Another fine example of mixed media – the marriage of traditional and digital artwork. This looks more like someone’s snapshot from a time machine window than a piece of artwork, and the T-rex just looks plain awesome!


John Sibbick has an eye for detail. You may have gathered that from trying to count the number of ammonite shells he painted. But it’s not about quantity, it’s about quality: the texture of the sand and the rocks, the spines on the seed cones in the foreground, it’s all stunning complete.

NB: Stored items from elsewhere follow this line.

Relaxed point defects in Pt5Cd2AlSi7 (R3m)

Each is one defect in a periodic cell, named by the atoms that it adds and removes. Nearby atoms may have rearranged, and its site needn't be the most stable one. Unless it was free, the lattice is the bulk crystal's, which may come from another functional.

One interstitial He atom (Al4Cd8HePt20Si28), relaxed in r2SCAN with the lattice free:
61
Lattice="-4.1021 -7.105 0 0 14.2101 0 0 23.6835 -17.4925" pbc="T T T"
Cd -4.1 18.954 -16.03
Cd -2.056 22.51 -16.03
Cd -4.1 26.05 -16.03
Cd -2.042 29.615 -16.03
Cd -4.1 16.578 -14.475
Cd -2.043 20.141 -14.475
Cd -2.056 27.246 -14.475
Cd -4.1 23.69 -14.444
Pt -4.1 11.874 -12.961
Pt -2.071 15.388 -12.961
Pt -4.1 18.954 -12.99
Pt -2.027 22.493 -12.961
Si -2.071 17.782 -12.388
Si -4.1 21.297 -12.388
Si -2.027 24.887 -12.388
Si -4.1 14.217 -12.336
He -4.1 9.48 -11.45
Si -4.1 11.874 -10.572
Si -2.072 15.388 -10.572
Si -4.1 18.954 -10.602
Si -2.027 22.493 -10.572
Pt -4.1 7.103 -9.806
Pt -2.041 10.669 -9.806
Pt -4.1 14.217 -9.78
Pt -2.057 17.774 -9.806
Si -4.1 9.48 -8.9
Si -2.045 13.03 -8.914
Si -4.1 16.59 -8.914
Si -2.054 20.135 -8.914
Al -4.1 7.111 -7.272
Al -2.049 10.665 -7.272
Al -4.1 14.217 -7.256
Al -2.05 17.77 -7.272
Pt -4.1 2.378 -6.405
Pt -2.052 5.926 -6.405
Pt -4.1 9.48 -6.405
Pt -2.047 13.031 -6.405
Si -4.1 4.743 -5.698
Si -2.049 8.296 -5.7
Si -4.1 11.848 -5.7
Si -2.049 15.401 -5.7
Si -4.1 2.376 -3.965
Si -2.05 5.927 -3.965
Si -4.1 9.48 -3.965
Si -2.048 13.032 -3.965
Pt -4.1 -2.362 -3.191
Pt -2.049 1.191 -3.191
Pt -4.1 4.743 -3.188
Pt -2.049 8.296 -3.191
Si -4.1 0.007 -2.394
Si -2.049 3.559 -2.391
Si -4.1 7.112 -2.391
Si -2.05 10.664 -2.391
Si -4.1 -2.361 -0.626
Si -2.05 1.191 -0.626
Si -4.1 4.743 -0.624
Si -2.049 8.296 -0.626
Pt -4.1 0.007 -0.032
Pt -2.049 3.559 -0.028
Pt -4.1 7.112 -0.028
Pt -2.05 10.664 -0.028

Little wonder John wears glasses.

Dinosaur Art: The World’s Greatest Paleoart


  1. I’m gonna buy this–these are gorgeous!  I’ve loved dinosaur art since I was a kid, and one of my most prized possessions is The Dinosaurs, by Stout, Service & Preiss.  My copy is autographed by Bill Stout his ownself… he even drew an oviraptor freehand for me!  Lots of great artwork in that one, but since it was published 28 years ago it might be a tad dated.  I can’t get enough of this stuff.

      1. Why is it only logical to assume most were camouflaged?  Considering birds as their descendants, a huge number of avian are very garishly clad for the purposes of sexual selection, and even a large number of reptiles display at least seasonal color expression for sexual selection purposes.

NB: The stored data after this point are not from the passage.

Relaxed structures: In2AlN3

Biaxial strain was applied to In2AlN3 in the (001) plane. Positive strain is tensile. Indices refer to the conventional cell of the ordered crystal (I-4m2). The atoms and the rest of the lattice relaxed, so that the only stress is the imposed one.

In2AlN3 (I-4m2), relaxed in r2SCAN-L (VASP):
{"group": "I-4m2", "cell": {"a": 3.376, "c": 14.504}, "sites": [["Al", "2b", 0, 0, 0.5], ["In", "4e", 0, 0, 0.1582], ["N", "2d", 0, 0.5, 0.75], ["N", "4f", 0, 0.5, 0.0651]]}

In2AlN3 (I-4m2), -0.75% biaxial strain in the (001) plane, relaxed in r2SCAN (VASP):
{"group": "I-4m2", "cell": {"a": 3.346, "c": 14.593}, "sites": [["Al", "2b", 0, 0, 0.5], ["In", "4e", 0, 0, 0.1586], ["N", "2d", 0, 0.5, 0.75], ["N", "4f", 0, 0.5, 0.0659]]}

In2AlN3 (I-4m2), -0.75% biaxial strain in the (001) plane, relaxed in PBEsol (Quantum ESPRESSO):
{"group": "I-4m2", "cell": {"a": 3.341, "c": 14.516}, "sites": [["Al", "2b", 0, 0, 0.5], ["In", "4e", 0, 0, 0.1589], ["N", "2d", 0, 0.5, 0.75], ["N", "4f", 0, 0.5, 0.0666]]}

In2AlN3 (I-4m2), -0.75% biaxial strain in the (001) plane, relaxed in r2SCAN-L (VASP):
{"group": "I-4m2", "cell": {"a": 3.35, "c": 14.637}, "sites": [["Al", "2b", 0, 0, 0.5], ["In", "4e", 0, 0, 0.1584], ["N", "2d", 0, 0.5, 0.75], ["N", "4f", 0, 0.5, 0.0654]]}

In2AlN3 (I-4m2), +0.75% biaxial strain in the (001) plane, relaxed in r2SCAN (VASP):
{"group": "I-4m2", "cell": {"a": 3.396, "c": 14.323}, "sites": [["Al", "2b", 0, 0, 0.5], ["In", "4e", 0, 0, 0.1582], ["N", "2d", 0, 0.5, 0.75], ["N", "4f", 0, 0.5, 0.0654]]}

In2AlN3 (I-4m2), +0.75% biaxial strain in the (001) plane, relaxed in PBEsol (Quantum ESPRESSO):
{"group": "I-4m2", "cell": {"a": 3.391, "c": 14.239}, "sites": [["Al", "2b", 0, 0, 0.5], ["In", "4e", 0, 0, 0.1586], ["N", "2d", 0, 0.5, 0.75], ["N", "4f", 0, 0.5, 0.0661]]}

In2AlN3 (I-4m2), +0.75% biaxial strain in the (001) plane, relaxed in r2SCAN-L (VASP):
{"group": "I-4m2", "cell": {"a": 3.401, "c": 14.372}, "sites": [["Al", "2b", 0, 0, 0.5], ["In", "4e", 0, 0, 0.1581], ["N", "2d", 0, 0.5, 0.75], ["N", "4f", 0, 0.5, 0.0649]]}

In2AlN3 (I-4m2), +1.5% biaxial strain in the (001) plane, relaxed in r2SCAN (VASP):
{"group": "I-4m2", "cell": {"a": 3.421, "c": 14.181}, "sites": [["Al", "2b", 0, 0, 0.5], ["In", "4e", 0, 0, 0.1581], ["N", "2d", 0, 0.5, 0.75], ["N", "4f", 0, 0.5, 0.0651]]}

In2AlN3 (I-4m2), +1.5% biaxial strain in the (001) plane, relaxed in PBEsol (Quantum ESPRESSO):
{"group": "I-4m2", "cell": {"a": 3.417, "c": 14.095}, "sites": [["Al", "2b", 0, 0, 0.5], ["In", "4e", 0, 0, 0.1584], ["N", "2d", 0, 0.5, 0.75], ["N", "4f", 0, 0.5, 0.0658]]}

In2AlN3 (I-4m2), +1.5% biaxial strain in the (001) plane, relaxed in r2SCAN-L (VASP):
{"group": "I-4m2", "cell": {"a": 3.426, "c": 14.231}, "sites": [["Al", "2b", 0, 0, 0.5], ["In", "4e", 0, 0, 0.1579], ["N", "2d", 0, 0.5, 0.75], ["N", "4f", 0, 0.5, 0.0646]]}

In2AlN3 (I-4m2), +1.5% biaxial strain in the (001) plane, other dimensions held, relaxed in r2SCAN (VASP):
{"group": "I-4m2", "cell": {"a": 3.421, "c": 14.46}, "sites": [["Al", "2b", 0, 0, 0.5], ["In", "4e", 0, 0, 0.1584], ["N", "2d", 0, 0.5, 0.75], ["N", "4f", 0, 0.5, 0.0656]]}

In2AlN3 (I-4m2), +1.5% biaxial strain in the (001) plane, other dimensions held, relaxed in PBEsol (Quantum ESPRESSO):
{"group": "I-4m2", "cell": {"a": 3.417, "c": 14.38}, "sites": [["Al", "2b", 0, 0, 0.5], ["In", "4e", 0, 0, 0.1587], ["N", "2d", 0, 0.5, 0.75], ["N", "4f", 0, 0.5, 0.0663]]}

In2AlN3 (I-4m2), +1.5% biaxial strain in the (001) plane, other dimensions held, relaxed in r2SCAN-L (VASP):
{"group": "I-4m2", "cell": {"a": 3.426, "c": 14.505}, "sites": [["Al", "2b", 0, 0, 0.5], ["In", "4e", 0, 0, 0.1582], ["N", "2d", 0, 0.5, 0.75], ["N", "4f", 0, 0.5, 0.065]]}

        I’d add that one of the hypothesies for dino plumage specifically revolves around sexual selection in at least some species (granted, for most dromeosaurs a more functional usage hypothesis seems to have the most support, though as with modern avian there is no reason it couldn’t be both purposes)

        1. Because it’s nearly impossible to guess what that sort of colouring or plumage will look like. It’s easy to guess what camouflage will look like and since a lot of the bigger killers depended on short bursts of  speed they’d need that camouflage to hunt. And let’s face it, dinos killing dinos is fun to draw.

          As an artist this gives you a lot to work with and the Sexual colourization are an excuse to add what ever design flare you feel like throwing in.

        2. It’s true that dinosaurs’ closest living relatives are birds, but in terms of ecological niche a triceratops is much closer to a rhinoceros than a parakeet. 

          Maybe some dinosaurs selected mates based on bright coloration, but it seems most likely that dinosaurs as a group had a wide range of colors and patterns adapted to individual species’ needs. We see this varied approach even within modern primates: some of us attract mates with brightly colored faces and/or buttocks, others have fur well-suited for camouflage, and some of us walk around buck naked.

  2. Any Dave Miller in there? He’s an old friend from my hometown, became one of the foremost paleo-illustrators around, his work was shown on the dino-floor of the Nat Hist Museum here in NYC. I’ve got one of his originals, an artist proof of this carnivorous subaquatic scene. 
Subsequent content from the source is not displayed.